Please give back only the lines below from the one containing "GGA-PBEsol, doubtful: it" to the one containing "Computed values", each repeated word for word, both ends included.

Stored data
========
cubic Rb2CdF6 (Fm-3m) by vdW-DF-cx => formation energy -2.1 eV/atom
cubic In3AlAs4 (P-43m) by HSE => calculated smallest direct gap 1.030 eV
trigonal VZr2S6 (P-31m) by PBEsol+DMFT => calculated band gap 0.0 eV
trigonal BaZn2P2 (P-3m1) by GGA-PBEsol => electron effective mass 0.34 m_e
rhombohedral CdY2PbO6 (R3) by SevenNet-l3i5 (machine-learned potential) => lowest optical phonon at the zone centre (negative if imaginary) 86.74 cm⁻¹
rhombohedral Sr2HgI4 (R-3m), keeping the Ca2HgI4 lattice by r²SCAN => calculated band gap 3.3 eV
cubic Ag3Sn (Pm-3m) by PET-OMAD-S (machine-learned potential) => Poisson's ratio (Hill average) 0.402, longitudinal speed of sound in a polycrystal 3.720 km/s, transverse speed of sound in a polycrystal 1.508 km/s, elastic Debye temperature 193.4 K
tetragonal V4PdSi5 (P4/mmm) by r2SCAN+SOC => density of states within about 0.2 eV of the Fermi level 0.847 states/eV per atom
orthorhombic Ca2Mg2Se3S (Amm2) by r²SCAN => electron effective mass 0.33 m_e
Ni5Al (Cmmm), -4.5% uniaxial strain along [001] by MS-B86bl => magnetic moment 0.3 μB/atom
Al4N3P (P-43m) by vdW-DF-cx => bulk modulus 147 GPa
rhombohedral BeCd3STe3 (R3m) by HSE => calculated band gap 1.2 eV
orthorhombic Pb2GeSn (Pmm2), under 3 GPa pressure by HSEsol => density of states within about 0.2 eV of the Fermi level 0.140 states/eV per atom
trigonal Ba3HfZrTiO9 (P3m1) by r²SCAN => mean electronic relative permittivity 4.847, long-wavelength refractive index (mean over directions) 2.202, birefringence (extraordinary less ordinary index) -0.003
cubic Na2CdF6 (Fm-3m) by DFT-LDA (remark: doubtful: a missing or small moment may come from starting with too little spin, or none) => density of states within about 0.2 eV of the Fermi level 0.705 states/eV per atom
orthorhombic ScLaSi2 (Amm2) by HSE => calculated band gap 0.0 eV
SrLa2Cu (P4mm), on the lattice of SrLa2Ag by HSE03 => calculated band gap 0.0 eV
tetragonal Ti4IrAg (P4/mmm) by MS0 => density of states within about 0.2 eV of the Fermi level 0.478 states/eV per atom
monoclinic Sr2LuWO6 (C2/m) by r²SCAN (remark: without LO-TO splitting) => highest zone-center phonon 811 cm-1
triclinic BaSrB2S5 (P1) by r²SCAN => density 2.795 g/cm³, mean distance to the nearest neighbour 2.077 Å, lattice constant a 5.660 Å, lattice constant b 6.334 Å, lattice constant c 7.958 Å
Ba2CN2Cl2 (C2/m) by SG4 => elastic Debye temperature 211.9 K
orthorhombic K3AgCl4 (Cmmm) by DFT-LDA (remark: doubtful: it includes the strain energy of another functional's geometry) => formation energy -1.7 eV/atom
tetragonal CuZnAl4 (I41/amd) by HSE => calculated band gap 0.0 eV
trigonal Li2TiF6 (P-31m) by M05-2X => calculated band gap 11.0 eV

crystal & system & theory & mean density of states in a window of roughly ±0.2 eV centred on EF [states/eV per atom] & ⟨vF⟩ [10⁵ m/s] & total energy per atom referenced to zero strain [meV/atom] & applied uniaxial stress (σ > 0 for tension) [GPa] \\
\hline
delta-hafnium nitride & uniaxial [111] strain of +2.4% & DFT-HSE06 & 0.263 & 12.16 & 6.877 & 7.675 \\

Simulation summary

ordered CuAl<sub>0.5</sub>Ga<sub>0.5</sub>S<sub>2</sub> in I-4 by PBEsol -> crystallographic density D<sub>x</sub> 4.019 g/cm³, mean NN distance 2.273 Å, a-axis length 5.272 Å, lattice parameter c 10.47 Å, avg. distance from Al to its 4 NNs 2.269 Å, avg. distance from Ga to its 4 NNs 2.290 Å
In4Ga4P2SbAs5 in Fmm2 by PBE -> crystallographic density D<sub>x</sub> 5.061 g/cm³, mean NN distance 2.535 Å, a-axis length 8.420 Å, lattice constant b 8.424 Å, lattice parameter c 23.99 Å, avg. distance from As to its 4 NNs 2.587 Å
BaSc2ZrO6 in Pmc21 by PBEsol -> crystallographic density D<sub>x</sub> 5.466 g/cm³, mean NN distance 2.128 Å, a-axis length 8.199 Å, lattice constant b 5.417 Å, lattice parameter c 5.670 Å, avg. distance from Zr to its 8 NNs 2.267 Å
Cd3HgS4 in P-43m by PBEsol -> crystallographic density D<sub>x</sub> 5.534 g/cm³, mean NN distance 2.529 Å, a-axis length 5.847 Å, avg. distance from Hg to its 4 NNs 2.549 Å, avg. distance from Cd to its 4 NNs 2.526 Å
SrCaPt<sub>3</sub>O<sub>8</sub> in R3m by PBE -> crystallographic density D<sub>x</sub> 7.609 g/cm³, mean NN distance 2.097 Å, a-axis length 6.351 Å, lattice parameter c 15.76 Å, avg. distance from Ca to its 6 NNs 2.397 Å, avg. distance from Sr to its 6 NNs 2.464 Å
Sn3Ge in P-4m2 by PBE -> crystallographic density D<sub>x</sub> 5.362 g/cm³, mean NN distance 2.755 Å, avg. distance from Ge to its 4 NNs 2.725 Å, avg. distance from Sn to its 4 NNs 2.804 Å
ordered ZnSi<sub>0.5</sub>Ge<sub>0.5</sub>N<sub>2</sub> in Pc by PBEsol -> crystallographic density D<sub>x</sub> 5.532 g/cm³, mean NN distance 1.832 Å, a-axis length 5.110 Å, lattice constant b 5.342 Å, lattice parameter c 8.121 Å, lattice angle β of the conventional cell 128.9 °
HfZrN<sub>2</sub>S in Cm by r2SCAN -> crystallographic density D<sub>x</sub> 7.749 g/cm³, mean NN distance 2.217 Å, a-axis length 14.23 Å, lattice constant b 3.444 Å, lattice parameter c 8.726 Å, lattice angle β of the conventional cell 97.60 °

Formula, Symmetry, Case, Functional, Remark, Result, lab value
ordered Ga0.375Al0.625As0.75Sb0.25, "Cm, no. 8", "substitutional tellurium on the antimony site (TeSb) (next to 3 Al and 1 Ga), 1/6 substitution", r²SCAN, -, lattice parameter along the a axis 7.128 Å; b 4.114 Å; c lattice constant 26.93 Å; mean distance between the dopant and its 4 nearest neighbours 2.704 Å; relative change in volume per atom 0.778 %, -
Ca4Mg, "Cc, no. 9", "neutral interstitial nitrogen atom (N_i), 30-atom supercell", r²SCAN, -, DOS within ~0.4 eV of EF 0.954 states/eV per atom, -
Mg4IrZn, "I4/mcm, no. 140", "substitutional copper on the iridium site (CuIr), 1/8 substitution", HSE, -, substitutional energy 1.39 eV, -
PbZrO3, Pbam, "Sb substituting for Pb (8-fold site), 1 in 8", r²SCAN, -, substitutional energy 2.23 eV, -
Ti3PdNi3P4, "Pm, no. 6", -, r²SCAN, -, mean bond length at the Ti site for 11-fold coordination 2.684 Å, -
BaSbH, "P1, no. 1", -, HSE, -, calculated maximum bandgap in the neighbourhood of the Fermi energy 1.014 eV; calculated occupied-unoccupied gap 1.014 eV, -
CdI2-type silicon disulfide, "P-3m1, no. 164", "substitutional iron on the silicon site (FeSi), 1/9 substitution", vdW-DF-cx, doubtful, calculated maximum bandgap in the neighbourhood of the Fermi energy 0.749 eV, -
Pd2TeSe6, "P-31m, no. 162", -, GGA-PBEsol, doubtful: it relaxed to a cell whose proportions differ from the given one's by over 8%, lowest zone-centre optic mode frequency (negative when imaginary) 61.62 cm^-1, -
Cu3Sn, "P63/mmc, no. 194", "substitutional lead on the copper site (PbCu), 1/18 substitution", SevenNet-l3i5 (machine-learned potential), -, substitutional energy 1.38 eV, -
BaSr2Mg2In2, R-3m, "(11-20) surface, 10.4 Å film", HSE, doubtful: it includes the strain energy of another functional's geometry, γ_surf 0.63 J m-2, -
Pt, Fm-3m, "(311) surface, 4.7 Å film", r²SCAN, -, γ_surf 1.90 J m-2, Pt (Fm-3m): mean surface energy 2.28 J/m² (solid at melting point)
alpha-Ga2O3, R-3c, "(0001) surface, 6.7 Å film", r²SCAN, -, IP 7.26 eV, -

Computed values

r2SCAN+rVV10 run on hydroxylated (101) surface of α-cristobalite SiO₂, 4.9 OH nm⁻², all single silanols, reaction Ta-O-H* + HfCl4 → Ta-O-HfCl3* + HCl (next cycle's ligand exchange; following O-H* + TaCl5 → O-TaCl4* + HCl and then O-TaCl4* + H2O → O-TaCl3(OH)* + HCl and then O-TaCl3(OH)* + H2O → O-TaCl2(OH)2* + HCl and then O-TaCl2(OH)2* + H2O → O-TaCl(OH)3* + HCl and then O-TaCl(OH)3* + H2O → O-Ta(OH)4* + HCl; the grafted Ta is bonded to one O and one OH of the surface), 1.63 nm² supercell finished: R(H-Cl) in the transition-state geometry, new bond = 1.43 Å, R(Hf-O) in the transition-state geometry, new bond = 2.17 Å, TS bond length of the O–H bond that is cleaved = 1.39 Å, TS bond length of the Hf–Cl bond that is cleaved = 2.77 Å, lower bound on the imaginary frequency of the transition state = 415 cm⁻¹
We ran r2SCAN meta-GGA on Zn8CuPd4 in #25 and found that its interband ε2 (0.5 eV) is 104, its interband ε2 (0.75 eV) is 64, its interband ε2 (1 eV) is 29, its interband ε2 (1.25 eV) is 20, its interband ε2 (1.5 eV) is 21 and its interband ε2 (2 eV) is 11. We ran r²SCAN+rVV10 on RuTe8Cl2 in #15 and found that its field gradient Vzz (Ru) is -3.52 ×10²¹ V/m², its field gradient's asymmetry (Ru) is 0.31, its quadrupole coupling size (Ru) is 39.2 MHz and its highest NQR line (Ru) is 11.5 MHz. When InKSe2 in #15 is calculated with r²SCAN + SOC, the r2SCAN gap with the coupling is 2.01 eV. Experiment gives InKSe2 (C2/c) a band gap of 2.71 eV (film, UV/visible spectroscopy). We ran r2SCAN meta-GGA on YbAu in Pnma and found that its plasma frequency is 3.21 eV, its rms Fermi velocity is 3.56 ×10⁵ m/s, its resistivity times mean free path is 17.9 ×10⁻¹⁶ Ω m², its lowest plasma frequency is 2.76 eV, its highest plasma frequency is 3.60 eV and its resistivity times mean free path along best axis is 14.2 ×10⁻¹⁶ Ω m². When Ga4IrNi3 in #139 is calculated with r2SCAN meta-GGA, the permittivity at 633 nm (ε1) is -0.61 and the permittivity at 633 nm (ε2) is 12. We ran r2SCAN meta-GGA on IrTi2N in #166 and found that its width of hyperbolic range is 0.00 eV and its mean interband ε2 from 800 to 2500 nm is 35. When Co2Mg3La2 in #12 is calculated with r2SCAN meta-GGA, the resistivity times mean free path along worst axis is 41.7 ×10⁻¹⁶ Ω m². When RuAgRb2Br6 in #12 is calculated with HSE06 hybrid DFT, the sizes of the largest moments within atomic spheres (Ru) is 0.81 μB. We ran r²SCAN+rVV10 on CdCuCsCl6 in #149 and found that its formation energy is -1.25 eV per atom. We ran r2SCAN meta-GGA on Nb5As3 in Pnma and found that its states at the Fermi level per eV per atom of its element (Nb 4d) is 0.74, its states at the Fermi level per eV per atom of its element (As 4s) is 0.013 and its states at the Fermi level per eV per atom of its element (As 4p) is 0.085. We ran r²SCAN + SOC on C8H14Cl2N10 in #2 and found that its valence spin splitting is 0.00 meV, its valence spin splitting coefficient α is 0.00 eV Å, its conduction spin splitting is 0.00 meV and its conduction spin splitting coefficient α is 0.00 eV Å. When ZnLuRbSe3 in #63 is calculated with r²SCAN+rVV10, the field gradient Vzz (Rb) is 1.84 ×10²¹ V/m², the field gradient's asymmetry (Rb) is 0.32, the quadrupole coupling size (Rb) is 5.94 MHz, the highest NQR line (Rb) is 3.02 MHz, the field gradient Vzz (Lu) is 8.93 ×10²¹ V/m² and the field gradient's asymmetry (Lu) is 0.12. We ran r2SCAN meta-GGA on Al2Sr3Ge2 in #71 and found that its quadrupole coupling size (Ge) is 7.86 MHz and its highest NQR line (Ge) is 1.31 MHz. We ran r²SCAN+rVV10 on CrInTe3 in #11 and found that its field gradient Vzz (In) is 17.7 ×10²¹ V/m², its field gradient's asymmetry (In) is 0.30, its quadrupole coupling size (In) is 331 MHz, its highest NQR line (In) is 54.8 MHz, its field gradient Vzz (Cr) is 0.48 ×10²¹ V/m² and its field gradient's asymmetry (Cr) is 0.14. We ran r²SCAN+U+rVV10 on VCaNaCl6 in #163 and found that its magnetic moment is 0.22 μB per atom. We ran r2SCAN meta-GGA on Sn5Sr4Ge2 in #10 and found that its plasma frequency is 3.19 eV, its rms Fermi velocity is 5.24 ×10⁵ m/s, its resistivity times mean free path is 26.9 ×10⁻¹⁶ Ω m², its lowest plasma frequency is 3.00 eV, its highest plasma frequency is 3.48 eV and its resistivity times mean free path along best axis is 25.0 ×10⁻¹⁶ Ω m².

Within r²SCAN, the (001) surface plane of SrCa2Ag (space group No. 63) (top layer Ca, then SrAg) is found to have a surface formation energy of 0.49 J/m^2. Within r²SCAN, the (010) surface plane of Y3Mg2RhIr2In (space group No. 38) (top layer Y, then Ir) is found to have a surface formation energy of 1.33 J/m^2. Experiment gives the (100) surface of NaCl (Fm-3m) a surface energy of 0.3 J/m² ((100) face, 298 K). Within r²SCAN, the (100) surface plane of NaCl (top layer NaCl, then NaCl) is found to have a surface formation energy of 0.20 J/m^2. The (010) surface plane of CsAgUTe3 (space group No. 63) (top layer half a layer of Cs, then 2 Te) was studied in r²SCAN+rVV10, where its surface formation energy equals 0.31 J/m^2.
========
[Your solution]:
Pd2TeSe6, "P-31m, no. 162", -, GGA-PBEsol, doubtful: it relaxed to a cell whose proportions differ from the given one's by over 8%, lowest zone-centre optic mode frequency (negative when imaginary) 61.62 cm^-1, -
Cu3Sn, "P63/mmc, no. 194", "substitutional lead on the copper site (PbCu), 1/18 substitution", SevenNet-l3i5 (machine-learned potential), -, substitutional energy 1.38 eV, -
BaSr2Mg2In2, R-3m, "(11-20) surface, 10.4 Å film", HSE, doubtful: it includes the strain energy of another functional's geometry, γ_surf 0.63 J m-2, -
Pt, Fm-3m, "(311) surface, 4.7 Å film", r²SCAN, -, γ_surf 1.90 J m-2, Pt (Fm-3m): mean surface energy 2.28 J/m² (solid at melting point)
alpha-Ga2O3, R-3c, "(0001) surface, 6.7 Å film", r²SCAN, -, IP 7.26 eV, -

Computed values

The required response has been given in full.